The change in JSON-LD context generator sets base regardless of the model check.

expand/collapse Patch for JSON-LD CONTEXT handling of context base
diff --git a/linkml/generators/jsonldcontextgen.py b/linkml/generators/jsonldcontextgen.py
index da2d9d92..43e12f3c 100644
--- a/linkml/generators/jsonldcontextgen.py
+++ b/linkml/generators/jsonldcontextgen.py
@@ -98,12 +98,6 @@ class ContextGenerator(Generator):
             comments.source = self.schema.source_file
             context.comments = comments
         context_content = {"xsd": "http://www.w3.org/2001/XMLSchema#"}
-        if base:
-            base = str(base)
-            if "://" not in base:
-                self.context_body["@base"] = os.path.relpath(base, os.path.dirname(self.schema.source_file))
-            else:
-                self.context_body["@base"] = base
         if prefixes:
             for prefix in sorted(self.emit_prefixes):
                 url = str(self.namespaces[prefix])
@@ -120,6 +114,12 @@ class ContextGenerator(Generator):
                 context_content[k] = v
             for k, v in self.slot_class_maps.items():
                 context_content[k] = v
+        if base:
+            base = str(base)
+            if "://" not in base:
+                context_content["@base"] = os.path.relpath(base, os.path.dirname(self.schema.source_file))
+            else:
+                context_content["@base"] = base
         context["@context"] = context_content
         if output:
             with open(output, "w", encoding="UTF-8") as outf:

This results in the model being excluded in both commands below and the base being included in both cases:

  • linkml generate jsonld simple_uri_test.yaml
  • linkml generate jsonld-context --no-model --no-metadata --flatprefixes simple_uri_test.yaml

In jsonld-gen the paths to the imported model contexts are also added to the context, an additional difference. It would change the type of the returned context json to be union(dict,list) serialized to a string?
https://github.com/linkml/linkml/blob/fix-json-ld-context-typing/linkml/generators/jsonldgen.py#L172

The script below generates parsable JSON-LD with data that conforms to the model.
For this to work I had to set the model flag to be true (the default), so the context generated is different than the existing gen-jsonld case) Even though the RDF is now parsable, I haven't done regression testing on the changes or reviewed the generated context in detail. I'd recommend adding or checking that unit tests to cover this.

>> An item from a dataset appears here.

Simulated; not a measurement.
{"formula": "Au3Sn2Ge2", "space_group": "C2/m", "property": "Mössbauer parameters", "of": {"nucleus": "119Sn"}, "method": {"name": "r²SCAN", "program": "dft", "known_error": "In our tests its isomer shifts missed 27 measured ones by 0.12 mm/s on average, and its splittings were typically a quarter off, and too large for tin(II)."}, "notes": ["The parameters are for atoms at rest. Velocities are for the γ ray of 23.87 keV. The splitting has the sign of eQVzz, for the excited level's tabulated quadrupole moment Q of −132 mb (Stone, IAEA, INDC(NDS)-0833, 2021).", "The isomer shift is against CaSnO₃ or SnO₂, from the density at the nucleus by a straight line that is fitted to the measured shifts of 27 sites. How well it ranks similar crystals hasn't been tested.", "Spin–orbit coupling is left out, which can move the gradients at and beside Au and Sn. In our tests it moved some heavy elements' by next to nothing, and Bi's in Bi₂Se₃ by over half."], "structure": {"cell": {"a": 12.19, "b": 3.947, "c": 7.566, "beta": 122.82}, "sites": [["Au", "2a", 0, 0, 0], ["Au", "4i", 0.1455, 0, 0.625], ["Sn", "4i", 0.4014, 0, 0.6684], ["Ge", "4i", 0.2278, 0, 0.084]], "relaxed_in": "r²SCAN", "starting_structure": "a calculated one from the Alexandria database"}, "values": {"sites": {"Sn": {"isomer_shift_mm_per_s": 2.72, "quadrupole_splitting_mm_per_s": -1.05, "Vzz_1e21_V_per_m2": 12.5, "asymmetry": 0.31, "Vzz_axis": "towards a neighbouring Au"}}}, "ground_state": {"method": "r²SCAN", "program": "dft", "energy_above_hull_meV_per_atom": 111, "magnetic_order": "none"}, "notes_on_the_results": {"notes": ["By Löwdin's projections, Sn's valence shell holds 1.77 s and 2.39 p electrons, of which the p orbital along the axis of Vzz holds 0.72 electrons, and the two across it 0.84 each on average. These counts move charge from anions to cations, so they compare only between sites with like neighbours, and to about 0.03 electron. In our tests an imbalance of under 0.2 electron followed the gradient poorly. In a few test crystals an s electron was worth about +3.6 mm/s of shift, and a p electron −0.4."]}, "run_times": {"this_property": ["r²SCAN single point with electric field gradients, 2 runs (7 atoms): 16 s (1,344 k-points) and 30 s (2,673 k-points) on 16 vCPUs (AMD EPYC).", "r²SCAN single point (7 atoms, 640 k-points): 13 s on 16 vCPUs (AMD EPYC).", "Together these used 16 vCPU-minutes."]}}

expand/collapse simple script to generate json-ld and context, read it and write as turtle
import os
import json
from rdflib import Graph

# Generate the JSON-LD
os.chdir('tests/test_scripts/input')
os.system("linkml generate jsonld simple_uri_test.yaml > simple_uri_test.out.jsonld")

# also generate the .context.jsonld for the included LinkML .yaml, doesn't seem to happen automatically
os.system("linkml generate jsonld-context simple_slots.yaml > simple_slots.context.jsonld")
os.chdir('includes')
os.system("linkml generate jsonld-context simple_types.yaml > simple_types.context.jsonld")
os.chdir('..')

# parse and reserialize the resulting RDF/JSON-LD as RDF/Turtle
# the results look plausible, but I haven't gone over them in detail
g = Graph().parse("simple_uri_test.out.jsonld", format='json-ld')
print(g.serialize(format='turtle'))

print("\n\n---------------------\n\n")

# Generate the JSON-LD Context directly and read it back in
ctx_file = "simple_uri_test.out.context.jsonld"
os.system(f"linkml generate jsonld-context --no-metadata --mergeimports --flatprefixes simple_uri_test.yaml > {ctx_file}")
with open(ctx_file) as f:
    ctx = json.load(f)

# Create a data object and make it into JSON-LD by attaching the context
data = {
    "@context": ctx,
    "model": {
        "state": "discombobulated"
    }
}

# Parse the data object as RDF/JSON-LD and re-serialize it as RDF/Turtle
# the triple [] simple_uri_test:model [ foo:state "discombobulated" ] . corresponds to the data.
g2 = Graph().parse(data=data, format='json-ld')
print(g2.serialize(format='turtle'))

The generated RDF from the example script is as follows, which is what I would expect:

@prefix foo: <http://samples.r.us/foo#> .
@prefix simple_uri_test: <https://raw.githubusercontent.com/linkml/linkml/main/tests/test_scripts/input/simple_uri_test/> .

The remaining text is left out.